I want to prove that $f(x,y) = \frac{x^2y^2}{x^2+y^2} , (f(0,0) = 0)$ is (totally) differentiable at $ \begin{pmatrix} 0 \\ 0 \end{pmatrix}$. I want to use the criterion that a function which is continuously partially differentiable is differentiable. So I compute $\frac{\partial f}{\partial x}=\frac{2xy^4}{(x^2+y^2)^2}$ (The partial derivative $\frac{\partial f}{\partial y}$ works analogously).

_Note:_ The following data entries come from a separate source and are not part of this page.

Calculated properties

Formula  Space group  Case  Functional  Result
MgCoB  P4/nmm  -  HSE  D(E) averaged from about 0.4 eV below to about 0.4 eV above EF 0.165 states/eV per atom
La2Pt3InGe4  P-4m2  -  SG4  D(E) averaged from about 0.4 eV below to about 0.4 eV above EF 0.340 states/eV per atom
CaNi2Ga  C2/m  Na substituting for Ca (20-fold site), 1 in 9  r2SCAN+rVV10  D(E) averaged from about 0.4 eV below to about 0.4 eV above EF 0.494 states/eV per atom
KTiF2Cl2  P4/mmm  Sr on the K site (Sr_{K}), 1 in 4  GGA-PBEsol  D(E) averaged from about 0.4 eV below to about 0.4 eV above EF 0.378 states/eV per atom; spin polarization P close to the Fermi level 98.21 %; total magnetic moment per cell 5 μ_B; largest on-site spin moment 0.913 μ_B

Going back to the definition of partial deriviative with respect to the $x$ direction, we see that $\frac{\partial f}{\partial x}(0,0)=0$.
So it remains to show that $\lim_{(x,y) \to (0,0)} \frac{\partial f}{\partial x}(x,y) = 0.$ I use the $\epsilon-\delta$ criterion: Let $\epsilon >0 $. Let $\delta := \frac{1}{2} \epsilon$. So let $d((x,y),(0,0)) = \sqrt{x^2+y^2}< \delta$, say $\sqrt{x^2+y^2} = \delta'<\delta.$ This implies $|x|\leq\delta'<\delta, |y|\leq\delta'<\delta$. Therefore: $|\frac{\partial f}{\partial x}(x,y)| \leq \frac{2(\delta')^5}{(\delta')^4} = 2\delta'<2\delta=\epsilon$, as desired.
Is this analysis correct?
Your idea is fine but $0<\sqrt{x^2+y^2}<\delta$ doesn't imply $$\frac{1}{(x^2+y^2)^2}<\frac{1}{\delta^4} $$ The correct inequality is actually in the opposite direction. Furthermore, you have to show $$\left|\frac{2xy^4}{(x^2+y^2)^2}\right|<\varepsilon $$ (The absolute value is important here.) I would instead use $|xy|\leq x^2+y^2$ and $y^2\leq x^2+y^2$ so $$\left|\frac{2xy^4}{(x^2+y^2)^2}\right|\leq \frac{2|y|^3}{x^2+y^2}\leq 2|y| $$ Then, $|y|\leq \sqrt{x^2+y^2}<\varepsilon/2$, and you can finish from here. So, your choice of $\delta$ works here.